PROBLEM TO SOLVE: According to the commit on secondary sub-registers, which sub-register index will TableGen create in the ARM NEON example?
──────── EXCERPT
Compute secondary sub-registers.

The sub-registers explicitly listed in SubRegs in the .td files form a
tree. In a complicated register bank, it is possible to have
sub-register relationships across sub-trees. For example, the ARM NEON
double vector Q0_Q1 is a tree:

  Q0_Q1 = [Q0, Q1],  Q0 = [D0, D1], Q1 = [D2, D3]

But we also define the DPair register D1_D2 = [D1, D2] which is fully
contained in Q0_Q1.

This patch teaches TableGen to find such sub-register relationships, and
assign sub-register indices to them. In the example, TableGen will
create a dsub_1_dsub_2 sub-register index, and add D1_D2 as a
sub-register of Q0_Q1.

This will eventually enable the coalescer to handle copies of skewed
sub-registers.

git-svn-id: https://llvm.org/svn/llvm-project/llvm/trunk@156587 91177308-0d34-0410-b5e6-96231b3b80d8

utils/TableGen/CodeGenRegisters.cpp

@@ -98,6 +98,14 @@ void CodeGenRegister::buildObjectGraph(CodeGenRegBank &RegBank) {
     ExplicitSubRegIndices.push_back(RegBank.getSubRegIdx(SRIs[i]));
     ExplicitSubRegs.push_back(RegBank.getReg(SRs[i]));
   }
+
+  // Also compute leading super-registers. Each register has a list of
+  // covered-by-subregs super-registers where it appears as the first explicit
+  // sub-register.
+  //
+  // This is used by computeSecondarySubRegs() to find candidates.
+  if (CoveredBySubRegs && !ExplicitSubRegs.empty())
+    ExplicitSubRegs.front()->LeadingSuperRegs.push_back(this);
 }
 
 const std::string &CodeGenRegister::getName() const {
@@ -332,6 +340,24 @@ CodeGenRegister::computeSubRegs(CodeGenRegBank &RegBank) {
     SubReg2Idx.insert(std::make_pair(SI->second, SI->first));
   }
 
+  // Derive possible names for sub-register concatenations from any explicit
+  // sub-registers. By doing this before computeSecondarySubRegs(), we ensure
+  // that getConcatSubRegIndex() won't invent any concatenated indices that the
+  // user already specified.
────────────────
──────── RECORDED DATA
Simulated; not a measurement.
{"formula": "La4Ni3O8", "space_group": "I4/mmm", "property": "relaxed structure and formation energy", "method": {"name": "r²SCAN+U (U = 2.4 eV on Ni)", "program": "dft", "known_error": "On oxides and halides with a U in our tests, it missed measured formation enthalpies by 0.03 eV per atom and volumes by 1% on average. Its competing phases and elements may have used any of our builds. Put on one zero, their energies agreed within 0.13 meV per atom in nine of ten, but about one magnetic run in fifty ended in another state."}, "notes": ["A learned potential took the relaxation's first steps, and DFT finished it. No distortion of lower symmetry was looked for, except any that an order of spins or orbitals brings, so the crystal may be unstable against one.", "The hull is built from a list of measured and predicted phases of these elements, in the same method. Most of those were relaxed by a learned potential and then loosely by DFT, which in a few left the potential's cell as it was.", "The energies of the metals with a U, and of O₂, F₂ and Cl₂, each have a shift that is fitted to measured formation enthalpies.", "A label such as La1 counts that element's sites, in the structure's order.", "The formation energy is relative to double hcp La, Ni's fitted energy and O₂'s fitted energy.", "Our list of phases has no other structure of this formula, so none was compared.", "Its gap is called direct or indirect in the zone of the magnetic cell, which is twice as large as the crystal's primitive cell and folds its bands.", "In our tests on oxides, the gap in r²SCAN with a U missed measured ones by 0.5 eV on average, and was about as often too wide as too narrow.", "r²SCAN+U can choose the wrong magnetic order, or give one to a crystal that really has none."], "caution": "Some of these results are doubtful; see the notes after them.", "structure": {"cell": {"a": 4.026, "c": 25.648}, "sites": [["La", "4e", 0, 0, 0.2993], ["La", "4e", 0, 0, 0.4339], ["Ni", "2a", 0, 0, 0], ["Ni", "4e", 0, 0, 0.1196], ["O", "4c", 0, 0.5, 0], ["O", "4d", 0, 0.5, 0.25], ["O", "8g", 0, 0.5, 0.1252]], "relaxed_in": "r²SCAN+U (U = 2.4 eV on Ni)", "before_relaxation": {"source": "a measured one from the Crystallography Open Database", "space_group": "I4/mmm", "cell": {"a": 3.971, "c": 26.106}, "sites": [["La", "4e", 0, 0, 0.2998], ["La", "4e", 0, 0, 0.433], ["Ni", "2a", 0, 0, 0], ["Ni", "4e", 0, 0, 0.125], ["O", "4c", 0, 0.5, 0], ["O", "4d", 0, 0.5, 0.25], ["O", "8g", 0, 0.5, 0.1256]]}}, "values": {"formation_energy_eV_per_atom": -2.721, "energy_above_hull_meV_per_atom": 122, "band_gap_eV": 0.96, "gap_is_direct": false, "least_direct_gap_eV": 1.2, "density_g_per_cm3": 6.87, "volume_Å3_per_atom": 13.86, "magnetic_order": "antiferromagnetic", "kind_of_order_is_decided_in_this_method": true, "net_moment_μB_per_formula_unit": 0.0, "dimensions_of_bonding": 3, "is_polar": false, "nearest_neighbours_Å": {"Ni–O": 2.01, "La–O": 2.38}, "neighbours": {"La1": "8 O (4 at 2.38 and 4 at 2.79 Å) [LaO₈ cube]", "La2": "8 O (4 at 2.52 and 4 at 2.63 Å) and 4 Ni at 3.16 Å [LaO₈ cube]", "Ni1": "4 O at 2.01 Å [NiO₄ square]", "Ni2": "4 O at 2.02 Å, 1 Ni at 3.07 Å and 4 La at 3.16 Å [NiO₄ square]", "O1 and O3": "2 Ni at 2.01 to 2.02 Å (172 to 180° apart) and 4 La at 2.52 to 2.79 Å", "O2": "4 La at 2.38 Å"}, "shortest_distances_of_other_pairs_Å": {"La–La": 3.39}, "lowest_mixture_of_other_formulas": [{"formula": "La2O3", "space_group": "P-3m1", "share_of_atoms": 0.667, "formation_energy_eV_per_atom": -3.771, "structure_is_from": "the Materials Project"}, {"formula": "NiO", "space_group": "Fm-3m", "share_of_atoms": 0.267, "formation_energy_eV_per_atom": -1.234, "structure_is_from": "the Materials Project"}, {"formula": "Ni", "share_of_atoms": 0.067}], "energy_above_that_mixture_meV_per_atom": 122}, "measured": ["Measured at an unlisted temperature: a = 3.971 Å and c = 26.106 Å (Poltavets et al., Inorganic Chemistry, 2007; COD 4339333). The relaxed volume is 1.0% larger. In the measured cell, the relaxed fractional coordinates put every atom within 0.15 Å of its measured place.", "The measured magnetic order is antiferromagnetic, with commensurate spin and charge stripes, at 2.2 K, by muon spin rotation, on a polycrystal (Bernal et al., arXiv:1903.11706, 2019).", "The measured Néel temperature is 105 K, from the heat capacity (quoted by Bernal et al., arXiv:1903.11706, 2019).", "The measured direction of the moments is along c, at 1.8 K, by neutron diffraction, on a single crystal (Zhang et al., arXiv:1903.03246, 2019).", "The measured bulk modulus is 134 GPa, at room temperature, by x-ray diffraction under pressure, on a polycrystal (Cheng et al., Physical Review Letters, 2012).", "A real order can be non-collinear, or repeat over a longer distance than any of the few arrangements that are calculated.", "Measured: volume 13.72 Å³/atom (diffraction)."], "notes_on_the_results": {"notes": ["Through its 8 O, La1 shares a face with 1 La, edges with 8 La and 4 Ni, and corners with 4 La. Through its 8 O, La2 shares faces with 2 La, edges with 4 La and 8 Ni, and corners with 8 La. Through its 4 O, each Ni shares edges with 8 La, and corners with 4 Ni (Ni–O–Ni 172 to 180°).", "The lowest calculated mixture of competing phases rests on the fitted energy of Ni, with which that metal's compounds are usually off by 0.1 eV for each of its atoms, and seldom by over 0.3. Alloys and other metal-rich compounds of Ni are left out in r²SCAN+U, and one of them might lower the mixture.", "Occupations of the d shells' natural orbitals, out of 1 for each spin, with U = 2.4 eV on Ni: Ni1, majority 0.99 × 4, 0.97 and minority 0.99, 0.98 × 2, 0.37, 0.19; Ni2, majority 0.99 × 4, 0.96 and minority 0.99, 0.98 × 2, 0.52, 0.17.", "The electrons with a U may settle in several states, and this is the lowest that a search found in this cell."]}, "run_times": {"relaxation_and_ground_state": ["r²SCAN+U single point, 25 runs: from 9 s to 66 s (both of those: 15 atoms, 49 k-points, spin-polarised) on 4 vCPUs, summing to 10 min.", "r²SCAN+U single point, 19 runs (spin-polarised): from 12 s (30 atoms, 64 k-points, light settings) to 2.0 min (30 atoms, 72 k-points, light settings) on 16 vCPUs, summing to 12 min.", "r²SCAN+U search for the lowest filling of the orbitals, 5 runs (spin-polarised, light settings): from 29 s (30 atoms, 9 k-points) to 2.0 min (15 atoms, 25 k-points) on 4 vCPUs, summing to 4.7 min.", "r²SCAN+U relaxation (15 atoms, 200 k-points, spin-polarised, 7 steps): 5 s on one H100 GPU.", "r²SCAN+U relaxation, 6 runs (spin-polarised): from 18 s (15 atoms, 243 k-points, 2 steps) to 2.5 min (30 atoms, 100 k-points, 8 steps) on 16 vCPUs (AMD EPYC), summing to 6.2 min.", "r²SCAN+U relaxation (15 atoms, 243 k-points, spin-polarised, 5 steps): 35 s on 4 vCPUs (Intel Xeon 6975P-C).", "r²SCAN+U single point, 5 runs (spin-polarised): from 25 s to 4.8 min (both of those: 15 atoms, 49 k-points) on 4 vCPUs, summing to 14 min.", "r²SCAN+U single point, 3 runs (15 atoms, 49 k-points, spin-polarised): 12 to 40 s each on 4 vCPUs (AMD EPYC), summing to 91 s.", "r²SCAN+U relaxation, 2 runs (15 atoms, spin-polarised): 15 s (100 k-points, 7 steps) and 15 s (243 k-points, 4 steps) on 16 vCPUs (AMD EPYC).", "r²SCAN+U single point with band energies (30 atoms, 100 k-points, bands at 77 k-points, spin-polarised): 5 s on one H100 GPU.", "r²SCAN+U single point with band energies (30 atoms, 100 k-points, bands at 27 k-points, spin-polarised): 25 s on 16 vCPUs (AMD EPYC).", "Together these used 7.2 vCPU-hours and 9 s of an H100."]}}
────────────────
FINISHED EXERCISE: dsub_1_dsub_2